The Adventure Companion is a great book, with a lot of new interesting settings and even a dense chapter of new rules for crunch addicts. The only remark I could make is that the book could definitely benefit for a few more pages! But hey, the quality/price ratio is still very, very high. Let's make a quick overview.
Cloak & Dagger, as expected, is a blast. The authors have put all the experience and knowledge they had from modern tradecraft (from Spycraft) into a Rome-like fantasy setting. The era, the geopolitical situation (the brink of the collapse of the empire actually), the conflicting nations very "7th Sea" in the spirit, the threats all over the place, the real-world similarities, all this contribute to make it a very convincing setting with a immense potential. Just reading it, you have tons of adventure seeds that come instantly to your mind. Plus it's a real pleasure to play a fantasy game with only humans, for a change! As a side note, this is the setting that would benefit the most from a few dedicated adventures.

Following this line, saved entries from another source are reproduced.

With GW (G0W0 from LDA), we obtain for monoclinic AuO<sub>2</sub>Sr [C2/m] (-1.5% [010] uniaxial strain) a calculated smallest direct gap of 3.228 eV.
Calculations on tetragonal Cd<sub>2</sub>HgTe<sub>5</sub>Zn<sub>2</sub> [I-4m2] (at the lattice parameters of Mg<sub>2</sub>HgZn<sub>2</sub>Te<sub>5</sub>) with r2SCAN0 yield a calculated smallest direct gap of 2.366 eV.
Calculations on orthorhombic ordered ZrBr<sub>2.5</sub>Cl<sub>0.5</sub> [Amm2] with HISS yield a calculated smallest direct gap of 1.348 eV.
With HSE06+D3, we obtain for tetragonal Cl<sub>6</sub>IP [P-42<sub>1</sub>m] (under 4 GPa) a calculated smallest direct gap of 3.828 eV and a median energy of the optical transitions of 9.641 eV.
With HSE, we obtain for monoclinic Ag<sub>4</sub>Ge<sub>2</sub>HgS<sub>7</sub> [Cc] a calculated smallest direct gap of 1.732 eV.
With LC-ωPBE, we obtain for rhombohedral Br<sub>6</sub>C<sub>2</sub>CaO<sub>6</sub>S<sub>2</sub> [R-3] a calculated smallest direct gap of 10.59 eV.
Calculations on orthorhombic CKNS (+1% [100] uniaxial strain) with GGA-PBEsol yield a calculated smallest direct gap of 4.027 eV.
With sX-LDA, we obtain for MgAl2Te4 [Ama2] (on the lattice of MgGa2Te4) a calculated smallest direct gap of 1.301 eV.
With SCAN+rVV10, we obtain for orthorhombic AuFO<sub>2</sub> [C222<sub>1</sub>] a calculated smallest direct gap of 1.529 eV.
Calculations on SrCaTi4O10 [P1] with GGA-PBEsol yield a calculated smallest direct gap of 2.985 eV.
Calculations on MgLiCuGeSTe3 [P1] with LDA yield a calculated smallest direct gap of 0.597 eV.
Calculations on orthorhombic Mg<sub>2</sub>Pb<sub>2</sub>Se<sub>5</sub>Zn [Imm2] with GGA-PBEsol yield a calculated smallest direct gap of 1.238 eV.
With HSE, we obtain for a freestanding sheet of silver fluoride (AgF) (in-plane ε<sub>xx</sub> = ε<sub>yy</sub> = -2%) a calculated smallest direct gap of 2.742 eV.
Calculations on YGaO3 [Pm-3m] with HSE yield a calculated smallest direct gap of 5.017 eV.
Calculations on tetragonal Cs<sub>2</sub>F<sub>5</sub>KOSn [I4mm] (-2.4% [110] uniaxial strain) with vdW-DF-cx yield a calculated smallest direct gap of 3.061 eV.
Calculations on Sc2Bi4O9 [C2/m] with HSE12s yield a calculated smallest direct gap of 2.249 eV.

Epoch, I wasn't expecting all that much. Sword & sorcery, dinosaurs, mad sorcerers, that's just something Conan does very well, dinosaurs aside. Well, Epoch is just completely different and it was THE good surprise - no sorry, EXCELLENT surprise - of this book. Take a few aspects of Conan, the most barbaric ones (Picts, Stygia, etc.), mix this with an Apocalypto feel, add a little northern Amerindian folklore on top of it and you have a better idea. The ancient tribes (humans and a few fantasy races) are on the brink of extinction since the invasion of eastern conquerors who wield magic and make pacts with demons. These conquerors are just too much like our "civilized" ancestors who wiped entire civilizations out. This time, you're on the other side. What would you do to protect your life, your family, your entire nation from extinction? Coming back to Conan, it would be a little like if you were playing a Pict, and Conan and his troops where marching toward the last Pict village still alive ...
Sunchaser is a little bit more classic in its form, but still quite entertaining. This high fantasy settings is all about playing glorious adventurers wandering four kingdoms the free races have created after they escaped the dominating grasp of The Crone (and evil subterranean race ruled by an even more evil queen). Starting small, your deeds will soon lead you to accomplish epic quests and maybe even protect the four kingdoms from the long feared return of The Crone. This setting is well written and simple enough not to suffer from the lack of more pages. It is perfect for a simple, one-shot adventure.
The final chapter is dedicated to game mechanics. There are two excellent new base classes: the Martial Artist which is of course all about combat; and the Emissary which is the investigator/spy of Fantasy Craft. The expert classes coming after that are quite interesting as well, as are the first master classes finally published. Special note for the Regent, a wonderful way to become a true power player, in the political sense. There are also a lot of new, excellent feats, and a frightening host of Species feats particularly. Don't be afraid like I was at first! These feats are there to let you emulate nearly any fantasy specie ever devised: With Bear Nation, you can make Nyss elves, with Desert Clutch and Dragon-Tailed, you can make nagas, with Orc Blood, you can make half-orcs! The options are almost limitless. After that, a little bit too much new Advanced Actions, a few nice Campaign Qualities, and you're done.
All in all, it is an excellent book. I repeat, while it could have benefited from a few more pages, particularly for Cloak & Dagger and Epoch, it is still an excellent work for the price. All settings are well written, nicely described, and probably fun to play. The rules chapter is worthy, balanced, and completes well the existing Fantasy Craft mechanics. A must have.